More to the point, we also expect policymakers working above our pay grade to be taking care of issues with medium-and-long-term implications. Of course the public wants them to make sure that their cultural and economic interests are prioritized, but that won’t save legislators from public fury over failing to address concerns with a longer time horizon. It’s one of the big reasons we hire politicians in the first place. It is reasonable even from a purely self-interested political perspective to demand that politicians do more than just act on the issues that seem to have the most salience in day-to-day polling.
Yglesias further states that Democratic politicians are putting more emphasis on climate concerns than public support would justify. In this reading, climate activists have been successful in an elite-driven persuasion campaign to get legislators to overemphasize climate issues. That allegation is dubious at best–but even if one were to grant it, the challenge is that the gestures Democrats are making on climate don’t begin to do what is necessary to tackle the problem. The paltry $265 billion in the bipartisan infrastructure bill for a hodgepodge of climate-related priorities is almost worse than no bill at all, because it spends far more heavily reinforcing carbon-based infrastructure while delivering an amount of money for climate infrastructure that wouldn’t suffice to meet even the full needs of a single state like California or New York.

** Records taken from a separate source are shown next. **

Relaxed structures: Hf3Si2

Biaxial strain was applied to Hf3Si2 in the (001) plane. Positive strain is tensile. The atoms and the rest of the lattice relaxed, so that the only stress is the imposed one.

Hf3Si2 (P4/mbm), relaxed in vdW-DF-cx (VASP):
{"group": "P4/mbm", "cell": {"a": 6.991, "c": 3.622}, "sites": [["Hf", "2a", 0, 0, 0], ["Hf", "4h", 0.174, 0.674, 0.5], ["Si", "4g", 0.1239, 0.3761, 0]]}

Hf3Si2 (P4/mbm), relaxed in MS-PBEl (VASP):
{"group": "P4/mbm", "cell": {"a": 6.994, "c": 3.646}, "sites": [["Hf", "2a", 0, 0, 0], ["Hf", "4h", 0.1739, 0.6739, 0.5], ["Si", "4g", 0.1236, 0.3764, 0]]}

Hf3Si2 (P4/mbm), -1% biaxial strain in the (001) plane, relaxed in r2SCAN (our DFT code):
{"group": "P4/mbm", "cell": {"a": 6.929, "c": 3.691}, "sites": [["Hf", "2a", 0, 0, 0], ["Hf", "4h", 0.1734, 0.6734, 0.5], ["Si", "4g", 0.1236, 0.3764, 0]]}

Hf3Si2 (P4/mbm), -1% biaxial strain in the (001) plane, relaxed in PBEsol (our DFT code):
{"group": "P4/mbm", "cell": {"a": 6.909, "c": 3.647}, "sites": [["Hf", "2a", 0, 0, 0], ["Hf", "4h", 0.1739, 0.6739, 0.5], ["Si", "4g", 0.1238, 0.3762, 0]]}

Hf3Si2 (P4/mbm), -1% biaxial strain in the (001) plane, relaxed in vdW-DF-cx (VASP):
{"group": "P4/mbm", "cell": {"a": 6.921, "c": 3.662}, "sites": [["Hf", "2a", 0, 0, 0], ["Hf", "4h", 0.174, 0.674, 0.5], ["Si", "4g", 0.1238, 0.3762, 0]]}

Hf3Si2 (P4/mbm), -1% biaxial strain in the (001) plane, relaxed in MS-PBEl (VASP):
{"group": "P4/mbm", "cell": {"a": 6.924, "c": 3.681}, "sites": [["Hf", "2a", 0, 0, 0], ["Hf", "4h", 0.1741, 0.6741, 0.5], ["Si", "4g", 0.1235, 0.3765, 0]]}

Hf3Si2 (P4/mbm), -1% biaxial strain in the (001) plane, relaxed in HSE06 (our DFT code):
{"group": "P4/mbm", "cell": {"a": 6.936, "c": 3.707}, "sites": [["Hf", "2a", 0, 0, 0], ["Hf", "4h", 0.1729, 0.6729, 0.5], ["Si", "4g", 0.1241, 0.3759, 0]]}

Hf3Si2 (P4/mbm), -0.5% biaxial strain in the (001) plane, relaxed in r2SCAN (our DFT code):
{"group": "P4/mbm", "cell": {"a": 6.964, "c": 3.677}, "sites": [["Hf", "2a", 0, 0, 0], ["Hf", "4h", 0.1733, 0.6733, 0.5], ["Si", "4g", 0.1236, 0.3764, 0]]}

Hf3Si2 (P4/mbm), -0.5% biaxial strain in the (001) plane, relaxed in PBEsol (our DFT code):
{"group": "P4/mbm", "cell": {"a": 6.944, "c": 3.628}, "sites": [["Hf", "2a", 0, 0, 0], ["Hf", "4h", 0.1738, 0.6738, 0.5], ["Si", "4g", 0.1238, 0.3762, 0]]}

Hf3Si2 (P4/mbm), -0.5% biaxial strain in the (001) plane, relaxed in vdW-DF-cx (VASP):
{"group": "P4/mbm", "cell": {"a": 6.956, "c": 3.643}, "sites": [["Hf", "2a", 0, 0, 0], ["Hf", "4h", 0.174, 0.674, 0.5], ["Si", "4g", 0.1238, 0.3762, 0]]}

Hf3Si2 (P4/mbm), -0.5% biaxial strain in the (001) plane, relaxed in MS-PBEl (VASP):
{"group": "P4/mbm", "cell": {"a": 6.959, "c": 3.665}, "sites": [["Hf", "2a", 0, 0, 0], ["Hf", "4h", 0.1739, 0.674, 0.5], ["Si", "4g", 0.1236, 0.3764, 0]]}

Hf3Si2 (P4/mbm), -0.5% biaxial strain in the (001) plane, relaxed in HSE06 (our DFT code):
{"group": "P4/mbm", "cell": {"a": 6.971, "c": 3.694}, "sites": [["Hf", "2a", 0, 0, 0], ["Hf", "4h", 0.1729, 0.6729, 0.5], ["Si", "4g", 0.1241, 0.3759, 0]]}

Hf3Si2 (P4/mbm), +0.5% biaxial strain in the (001) plane, relaxed in r2SCAN (our DFT code):
{"group": "P4/mbm", "cell": {"a": 7.034, "c": 3.643}, "sites": [["Hf", "2a", 0, 0, 0], ["Hf", "4h", 0.1733, 0.6733, 0.5], ["Si", "4g", 0.1237, 0.3763, 0]]}

Hf3Si2 (P4/mbm), +0.5% biaxial strain in the (001) plane, relaxed in PBEsol (our DFT code):
{"group": "P4/mbm", "cell": {"a": 7.014, "c": 3.585}, "sites": [["Hf", "2a", 0, 0, 0], ["Hf", "4h", 0.1738, 0.6738, 0.5], ["Si", "4g", 0.1238, 0.3762, 0]]}

Hf3Si2 (P4/mbm), +0.5% biaxial strain in the (001) plane, relaxed in vdW-DF-cx (VASP):
{"group": "P4/mbm", "cell": {"a": 7.026, "c": 3.6}, "sites": [["Hf", "2a", 0, 0, 0], ["Hf", "4h", 0.174, 0.674, 0.5], ["Si", "4g", 0.1239, 0.3761, 0]]}

Hf3Si2 (P4/mbm), +0.5% biaxial strain in the (001) plane, relaxed in MS-PBEl (VASP):
{"group": "P4/mbm", "cell": {"a": 7.029, "c": 3.624}, "sites": [["Hf", "2a", 0, 0, 0], ["Hf", "4h", 0.1739, 0.6739, 0.5], ["Si", "4g", 0.1237, 0.3763, 0]]}

Hf3Si2 (P4/mbm), +0.5% biaxial strain in the (001) plane, relaxed in HSE06 (our DFT code):
{"group": "P4/mbm", "cell": {"a": 7.041, "c": 3.665}, "sites": [["Hf", "2a", 0, 0, 0], ["Hf", "4h", 0.1727, 0.6727, 0.5], ["Si", "4g", 0.1242, 0.3758, 0]]}

Hf3Si2 (P4/mbm), +1% biaxial strain in the (001) plane, relaxed in r2SCAN (our DFT code):
{"group": "P4/mbm", "cell": {"a": 7.069, "c": 3.621}, "sites": [["Hf", "2a", 0, 0, 0], ["Hf", "4h", 0.1733, 0.6733, 0.5], ["Si", "4g", 0.1237, 0.3763, 0]]}

Hf3Si2 (P4/mbm), +1% biaxial strain in the (001) plane, relaxed in PBEsol (our DFT code):
{"group": "P4/mbm", "cell": {"a": 7.049, "c": 3.567}, "sites": [["Hf", "2a", 0, 0, 0], ["Hf", "4h", 0.1737, 0.6737, 0.5], ["Si", "4g", 0.1238, 0.3762, 0]]}

Hf3Si2 (P4/mbm), +1% biaxial strain in the (001) plane, relaxed in vdW-DF-cx (VASP):
{"group": "P4/mbm", "cell": {"a": 7.061, "c": 3.579}, "sites": [["Hf", "2a", 0, 0, 0], ["Hf", "4h", 0.1739, 0.6739, 0.5], ["Si", "4g", 0.1239, 0.3761, 0]]}

Hf3Si2 (P4/mbm), +1% biaxial strain in the (001) plane, relaxed in MS-PBEl (VASP):
{"group": "P4/mbm", "cell": {"a": 7.064, "c": 3.601}, "sites": [["Hf", "2a", 0, 0, 0], ["Hf", "4h", 0.1738, 0.6738, 0.5], ["Si", "4g", 0.1237, 0.3763, 0]]}

Hf3Si2 (P4/mbm), +1% biaxial strain in the (001) plane, relaxed in HSE06 (our DFT code):
{"group": "P4/mbm", "cell": {"a": 7.076, "c": 3.646}, "sites": [["Hf", "2a", 0, 0, 0], ["Hf", "4h", 0.1727, 0.6727, 0.5], ["Si", "4g", 0.1243, 0.3757, 0]]}

Hf3Si2 (P4/mbm), +1% biaxial strain in the (001) plane, other dimensions held, relaxed in r2SCAN (our DFT code):
{"group": "P4/mbm", "cell": {"a": 7.069, "c": 3.661}, "sites": [["Hf", "2a", 0, 0, 0], ["Hf", "4h", 0.1731, 0.6731, 0.5], ["Si", "4g", 0.1238, 0.3762, 0]]}

Hf3Si2 (P4/mbm), +1% biaxial strain in the (001) plane, other dimensions held, relaxed in PBEsol (our DFT code):
{"group": "P4/mbm", "cell": {"a": 7.049, "c": 3.606}, "sites": [["Hf", "2a", 0, 0, 0], ["Hf", "4h", 0.1736, 0.6736, 0.5], ["Si", "4g", 0.124, 0.376, 0]]}

Hf3Si2 (P4/mbm), +1% biaxial strain in the (001) plane, other dimensions held, relaxed in vdW-DF-cx (VASP):
{"group": "P4/mbm", "cell": {"a": 7.061, "c": 3.622}, "sites": [["Hf", "2a", 0, 0, 0], ["Hf", "4h", 0.1738, 0.6738, 0.5], ["Si", "4g", 0.1241, 0.3759, 0]]}

Hf3Si2 (P4/mbm), +1% biaxial strain in the (001) plane, other dimensions held, relaxed in MS-PBEl (VASP):
{"group": "P4/mbm", "cell": {"a": 7.064, "c": 3.646}, "sites": [["Hf", "2a", 0, 0, 0], ["Hf", "4h", 0.1736, 0.6736, 0.5], ["Si", "4g", 0.1239, 0.3761, 0]]}

Hf3Si2 (P4/mbm), +1% biaxial strain in the (001) plane, other dimensions held, relaxed in HSE06 (our DFT code):
{"group": "P4/mbm", "cell": {"a": 7.076, "c": 3.68}, "sites": [["Hf", "2a", 0, 0, 0], ["Hf", "4h", 0.1725, 0.6725, 0.5], ["Si", "4g", 0.1243, 0.3757, 0]]}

And again–the brutal logic of climate change is that if we don’t take urgent action now we won’t be able to head off the biggest tipping points. In fact, it may already be too late to do so–though no one in climate activism likes to say that because it leads to apathy, and even a hell-world of global civilization collapse would be preferable objectively to a literal Venusian inferno. The infrastructure bill may be our last opportunity to make a big difference before the tipping points hit. It’s a literal do-or-die scenario according to the science. The question shouldn’t be why climate activists are being so rude and unreasonable, but why there hasn’t been an upswing of far more radical (and likely politically counterproductive) action given the dire urgency of the moment.
The urgency problem makes a mockery of complaints from the electoralist side of the Democratic coalition. Climate activists should absolutely not be concerned about whether their actions make it harder to win a Senate seat in Missouri or Montana. Yes, climate action becomes impossible if Republicans take control of Congress or the Presidency. Yes, Democrats are far better on the issue than Republicans who are actively hostile to both responsible governance and basic decency. But if we take almost meaningless incremental steps on climate today for fear of Republican takeover of Congress in 2024 and beyond, we have no hope of solving the problem at all in time to head off the looming disaster.
Finally, it’s important to address the complaint about climate groups’ seemingly diffuse leftist advocacy. Critics like Yglesias blame this on left-NGO flavor-of-the-month donor priorities–and there is certainly something to that critique, as anyone honest in left spaces will admit. Grant writers will position organizations in a way that is likeliest to get more grant funding, which pushes groups across the spectrum of left advocacy to align in certain hot-button ways that may not always be maximally productive.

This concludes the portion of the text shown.